§ What to produce:
Check statements (a), (b) and (c) against the text on build managers. For each, give yes if it agrees with the text or no if it does not, and quote the deciding words exactly.
(a) The .java files generated by jflex are placed in src/test/java.
(b) The code annotation tool's compiled classes are packaged into a .jar file if all tests pass.
(c) In the class assignment setup, all source code is copied from the winWork directory into the Work directory.

§ Provided passage:
Build Managers

These will be motivated by looking at some sample projects to consider the steps required to build them. An important lesson will be that builds often involve more that the “obvious” reuqirement of compiling and linking the code.

We will then survey some of the options for build managers, including scripting, IDE project managers, and dependency-based and task-based build management tools.

What Should a Build Manager Do?

A good build manager should be

easy to use
easy to set up for a given project
efficient in performing the build
- avoid redundant/unnecessary actions
- detect and abort bad builds in progress
incremental
- allow focused/partial builds
flexible
- allow for a variety of build actions
- on a variety of platforms
configurable
- permit the management of multiple artifact configurations

1 Some Sample Project Builds

Here are some of the project builds I have had to automate in the opening weeks of one semester:

1.1 Student Programming Assignment

Set up to allow students to easily compile code for an assignment.

Build each missing or out-of-date .o file by compiling a corresponding .cpp file.
- Record which .cpp files and .h files were used during the compilation so that future builds can determine what would future source code changes would make this .o file outdated.
Link all .o files to produce an executable

1.2 Code Annotation Tool

The code annotation tool is a program I use to convert C++ and Java code with optional markup comments like this into this.

Building the Code Annotation Tool

The steps involved in building this tool are:

Run the program jflex on each file in src/main/jflex, generating a pair of .java files that get placed in src/main/java
Compile the Java files in src/main/java, placing the results in target/classes
Compile the Java files in src/test/java (using the target/classes compilation results, placing the results in target/test-classes.
Run the JUnit tests in target/test-classes.
If all tests pass, package the compiled classes in target/classes into a .jar file.

It’s worth noting how many of the steps in this project build are not simply compile and link steps.

1.3 Class Assignment Setup

Class Assignment Setup

In preparing to release a programming assignment to a class, the steps are

Setup:
- Copy all of the files that I will provide to students from a Public directory into a Work directory.
- Copy all of the files from my Solution directory into that Work directory
Build solution
- Compile any .cpp files in the Work directory
- Link the resulting .o files.
Run the executable produced in the last step on each test*.dat in the Tests directory, capturing the output as a corresponding .out file.
Copy all source code from the Work directory into a winWork directory.

§ Information shown:

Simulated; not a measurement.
{"formula": "MoPt6Zn", "space_group": "P4/mmm", "property": "altermagnetism and spin splitting", "method": {"name": "r²SCAN", "program": "dft", "known_error": "Its classing of a given order agreed with a second analysis for all 137 antiferromagnets in our tests, so it is as sure as the calculated order and structure."}, "notes": ["The values leave out spin–orbit coupling.", "The remaining notes are on the crystal's structure and ground state.", "r²SCAN can give a metal moments that are too large, or that the real one lacks, and can choose the wrong order."], "values": {"is_altermagnet": false, "largest_spin_moment_within_a_sphere_μB": 0.59}, "structure": {"cell": {"a": 3.925, "c": 7.797}, "sites": [["Mo", "1a", 0, 0, 0], ["Pt", "1c", 0.5, 0.5, 0], ["Pt", "1d", 0.5, 0.5, 0.5], ["Pt", "4i", 0, 0.5, 0.2463], ["Zn", "1b", 0, 0, 0.5]], "relaxed_in": "r²SCAN", "starting_structure": "a calculated one, made by putting other elements into a structure from the Materials Project or the Crystallography Open Database and relaxing it with the learned potential PET-OMat"}, "ground_state": {"method": "r²SCAN", "program": "dft", "energy_above_hull_meV_per_atom": 0, "magnetic_order": "antiferromagnetic"}, "notes_on_the_results": {"notes": ["In the calculated order, spins are parallel out to 5.55 Å, and opposed in all of the Mo–Mo pairs at 7.80 Å and in none at 7.85 Å. The real crystal's pattern can be another.", "It isn't an altermagnet, since a translation takes one spin's atoms to the other's, which makes the two spins' bands the same at every k-point. None of the orders that were searched is one."]}}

§ Task response:
(a) No: "generating a pair of .java files that get placed in src/main/java"
(b) Yes: "If all tests pass, package the compiled classes in target/classes into a .jar file."
(c) No: "Copy all source code from the Work directory into a winWork directory."